Thursday, July 02, 2015

The Great Good Summer (2015)

The Great Good Summer. Liz Garton Scanlon. 2015. Simon & Schuster. 224 pages. [Source: Library]

God is alive and well in Loomer, Texas, so I don't know why Mama had to go all the way to The Great Good Bible Church of Panhandle Florida to find him, or to find herself, either.

The Great Good Summer reminded me, in a way, of Because of Winn Dixie. Ivy Green is almost as lovable a heroine as Opal herself. Her narrative voice is certainly strong throughout. Ivy's narration made the novel work well for me.

So Ivy's story, on the surface, is simple: her mom has recently left them (her and her dad) without a word as to where she's going and if she'll ever be back. Ivy and her Dad struggle with their new reality. Some things remain the same: Ivy's babysitting, weekly attendance at church; but some things are VERY different: her mom being gone, her never-subsiding-ache of wanting her mom back, her new friendship with a boy, Paul Dobbs, who most decidedly does NOT believe in God.

One of the book's greatest strengths is in the writing itself:
But the thing is, ideas are my talent. My only talent, really. My voice isn't right for singing, I freeze up in the spelling bee, and I can't shoot a basket to save my life. If I stop coming up with ideas, I'm not gonna have anything left to do or talk about. (5)
Personally, I think if you're an only child, you should automatically be issued a dog when you're born, as a consolation prize, but my mama and daddy disagree. (6)
"Daddy, what are we gonna say when people ask us about Mama?" I stir my bowl of milk. Daddy's right. I'm dawdling. "The truth, baby. They're church folks. Church folks understand other church folks." (23)
Paul isn't a redhead like his mama and sister, and he isn't exactly distinguished-looking either, but he is nice to look at. For a boy that I'm always getting a little mad at, I mean. (44)
I do find it interesting that faith in God is such a big part of this book. Not every character even believes in God. As I mentioned, Paul doesn't. And he challenges Ivy in several scenes, for better or worse. Why do you believe in a God you can't even see? Why do you think there is a God in the first place? How do you know he's real? Why aren't you more skeptical? But there are a handful of characters that do believe in God that do define themselves by their faith in God. And Ivy herself as emotional as she is, as angry as she becomes, does still believe in God.

Does the book get Christianity right? That's hard to say in a way. If your impression of Christianity is that it is a do religion: a do this, this, this, and that religion--a religion defined by things you do and things you don't do--I'm not sure there is enough gospel, enough grace, in The Great Good Summer to change that impression.
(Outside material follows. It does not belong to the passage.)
crystal; space group; functional; result
InSiO3; P-31m; MACE-MPA-0 (machine-learned potential); "shear modulus (Hill average) 53.23 GPa; Young's modulus (Hill average) 135.9 GPa; elastic constant C11 196.0 GPa; elastic constant C12 73.62 GPa; elastic constant C13 56.36 GPa; elastic constant C33 156.6 GPa"
CaHfO3 (calcium hafnium oxide); #148; DFT-PBEsol; "shear modulus (Hill average) 63.30 GPa; Young's modulus (Hill average) 165.2 GPa; energy relative to the Imma structure 8.17 meV/atom; Poisson's ratio (Hill average) 0.304; longitudinal speed of sound in a polycrystal 5.813 km/s"
ZrPtCu2; P4/mmm; SevenNet-l3i5 (machine-learned potential); "shear modulus (Hill average) 36.67 GPa; Young's modulus (Hill average) 100.1 GPa; elastic constant C11 175.9 GPa; elastic constant C12 137.0 GPa; elastic constant C13 94.89 GPa; elastic constant C33 137.6 GPa"
ScAl2Si2; P-3m1; PET-MAD-S 1.6 (machine-learned potential); "shear modulus (Hill average) 43.16 GPa; Young's modulus (Hill average) 110.5 GPa; elastic constant C11 136.3 GPa; elastic constant C12 70.24 GPa; elastic constant C13 53.20 GPa; elastic constant C33 129.0 GPa"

If you (rightly) hold that Christianity is a done religion: what Christ has done for us, on our behalf, the price he paid to redeem us, to deliver us, then there aren't any passages that scream out heresy either. Though this passage makes me sad:
I hope you can forgive me sometime, Ivy. In the meantime I have to work on forgiving myself. And then it's up to God. That's the really awful thing about this whole mess--I was just trying to get closer to God, which makes it even bigger shame that I messed up as badly as I did." (183)
There were so many things I wanted to say to them both. Like it isn't about trying: trying to be better, or trying to do more. It's about trusting in what God has already done. It's about trusting that Jesus is enough. That God could not love you more than he already does. That he could not love you less either. That he really and truly has paid it all. 

I didn't quite love, love, love this one. But it certainly was worth reading.